The title is in lack of a better name, and I am not sure I managed to explain myself clearly enough. I am looking for a way to access a "data type" via an index, but not force the compiler to keep it in an array. The problem occurs in writing a low-level code based on SSE/AVX intrinsics.
For ease of programming I would like to write code as the following, with fixed-length loops over "registers" (data type __m512
):
inline void load(__m512 *vector, const float *in)
{
for(int i=0; i<24; i++)
vector[i] = _mm512_load_ps((in + i*SIMD_WIDTH));
}
// similarely: inline add(...) and inline store(...)
void add(float *in_out, const float *in)
{
__m512 vector1[24];
__m512 vector2[24];
load(vector1, in_out);
load(vector2, in);
add(vector1, vector2);
store(in_out, vector1);
}
The fact that vector1
and vector2
are defined as arrays appears to be troublesome for the compiler (icc
in my case): it seems to be forced to make it "addressable", keeps it on the stack, and thus generates a lot of load
and store
instructions that I do not need.
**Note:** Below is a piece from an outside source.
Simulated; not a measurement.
{"formula": "Li2MnSiO4(CO3)", "space_group": "P2_1/m", "property": "refractive index and optical absorption", "method": {"name": "r²SCAN+U by independent particles, moved to HSE06's gap, without excitons, local fields, phonons or spin–orbit coupling", "program": "dft", "known_error": "We have no test on magnets, and in our tests on 54 other crystals with direct gaps over 1.2 eV, it missed the refractive index measured below the gap by 3% on average."}, "notes": ["In a magnet one shift for all transitions is crude, and those within an ion's own shell, which colour many such crystals, are missing.", "The onsets share the error of HSE06's gap. In our tests on 44 magnetic insulators of 3d metals, HSE06 missed the measured gap, mostly an edge of absorption, by 0.7 eV on average, and was usually too wide.", "The remaining notes are on the crystal's structure and ground state.", "In our tests on oxides, the gap in r²SCAN with a U missed measured ones by 0.5 eV on average, and was about as often too wide as too narrow.", "r²SCAN+U can choose the wrong magnetic order, or give one to a crystal that really has none."], "structure": {"cell": {"a": 4.969, "b": 6.242, "c": 8.229, "beta": 94.07}, "sites": [["Li", "4f", 0.227, 0.0077, 0.2572], ["Mn", "2e", 0.1964, 0.25, 0.8356], ["Si", "2e", 0.7174, 0.25, 0.077], ["C", "2e", 0.2735, 0.25, 0.5517], ["O", "2e", 0.0362, 0.25, 0.6083], ["O", "2e", 0.3152, 0.25, 0.4047], ["O", "2e", 0.3878, 0.25, 0.0416], ["O", "2e", 0.4666, 0.25, 0.669], ["O", "2e", 0.8433, 0.25, 0.8992], ["O", "4f", 0.1773, 0.5457, 0.8166]], "relaxed_in": "r²SCAN+U (U = 1.7 eV on Mn)", "starting_structure": "a calculated one from the Alexandria database"}, "values": {"refractive_index_at_long_wavelengths": 1.85, "electronic_permittivity": 3.42, "refractive_index_at_589_nm": 1.92, "refractive_index_at_589_nm_by_polarisation": {"at 16° from a": 1.85, "along b": 1.86, "at 12° from c": 2.03}, "birefringence_at_long_wavelengths": 0.146, "birefringence_at_589_nm": 0.184, "abbe_number": 17, "onset_of_direct_absorption_at_1_per_μm_eV": 3.73, "onset_above_band_gap_eV": 0.19, "onset_of_direct_absorption_at_10_per_μm_eV": 3.96, "direct_absorption_at_589_nm_per_μm": 0, "efficiency_of_an_ideal_solar_cell_0.5_μm_thick_by_direct_absorption_percent": 0.7}, "ground_state": {"method": "r²SCAN+U", "program": "dft", "energy_above_hull_meV_per_atom": 73, "magnetic_order": "antiferromagnetic"}, "notes_on_the_results": {"notes": ["Every transition is moved up by 1.21 eV, which makes the least direct gap 3.55 eV, as in HSE06. That is also its band gap.", "The transition across r²SCAN+U's least direct gap is weak: its Kane energy 2|p|²/m is 0.02 eV, as a mean over polarisations. The first transition at that point whose mean Kane energy is 1 eV or more lies 1.72 eV higher.", "Some polarisation reaches 1 per μm at 3.56 eV, and at 3.86 eV all of them do, a spread of 0.29 eV. The first polarisation lies along b and the last at 6° from b, 4° apart. In between, the strongest absorption falls back to 0.98 per μm, at 3.70 eV.", "Up to 11 eV, the mean ε₂, smoothed by 0.1 eV, has peaks of 3.6 at 4.4 eV, 2.9 at 6.2 eV, 2.1 at 6.8 eV and 2.9 at 9.2 eV."]}, "run_times": {"this_property": ["HSE06 single point with band energies (48 atoms, 3×3×3 k-mesh, bands at 8 k-points, spin-polarised): 43 s on 32 vCPUs (AMD EPYC).", "r²SCAN+U single point with independent-particle optics (48 atoms, 80 k-points, 20-point k-mesh for the optics, 283 bands, k·p interpolation between the k-points, spin-polarised): 2.1 min on 16 vCPUs (Intel Xeon).", "r²SCAN+U single point with independent-particle optics (48 atoms, 80 k-points, 1 k-point for the optics, 84 empty bands, spin-polarised): 87 s on 16 vCPUs (Intel Xeon).", "Together these used 79 vCPU-minutes."]}}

As far is I understand this is to allow for pointer arithmetics with vector1
or vector2
.
I would like the compiler to keep everything only in registers. I know that this is possible: if I write the code without the __m512
arrays but many individual __m512
variables the compiler generates better code.
Solutions:
I (unsuccessfully) tried using a class like the following (I had hoped that the switch-statement and everything else would get optimized out):
class Vector
{
inline __m512 & operator[](int i)
{
switch(i)
case 0: return component0;
// ...
case 23: return component23;
}
__m512 component0;
// ...
__m512 component23;
};
I have also considered macros, but could not find a good solution.
Any suggestions?
Thanks,
Simon
Following a comment in an answer below, here a more detailed example of what I want to do (this is still a simplification though):
inline void project(__m512 *projected_vector, __m512 *vector)
{
for(int i=0; i<3; i++)
projected_vector[i] = _mm512_add_ps(vector[i], vector[i+3]);
}
inline void matrix_multiply(__m512 *out, const float *matrix, __m512 *in)
{
for(int i=0; i<3; i++)
{
out[i] = _mm512_mul_ps( matrix[3*i+0], in[0]);
out[i] = _mm512_fmadd_ps(matrix[3*i+1], in[1], out[i]);
out[i] = _mm512_fmadd_ps(matrix[3*i+2], in[2], out[i]);
}
}
inline void reconstruct(__m512 *vector, __m512 *projected_vector)
{
for(int i=0; i<3; i++)
vector[i] = _mm512_add_ps(vector[i], projected_vector[i]);
for(int i=0; i<3; i++)
vector[i+3] = _mm512_sub_ps(vector[i], projected_vector[i]);
}
inline void hopping_term(float *in_out, const float *matrix_3x3, const float *in)
{
__m512 vector_in[6];
__m512 vector_out[6];
__m512 half_vector1[3];
__m512 half_vector2[3];
load(vector_in, in);
project(half_vector1, vector_in);
matrix_multiply(half_vector2, matrix_3x3, half_vector1);
load(vector_out, in_out);
reconstruct(vector_out, half_vector2);
store(in_out, vector_out);
}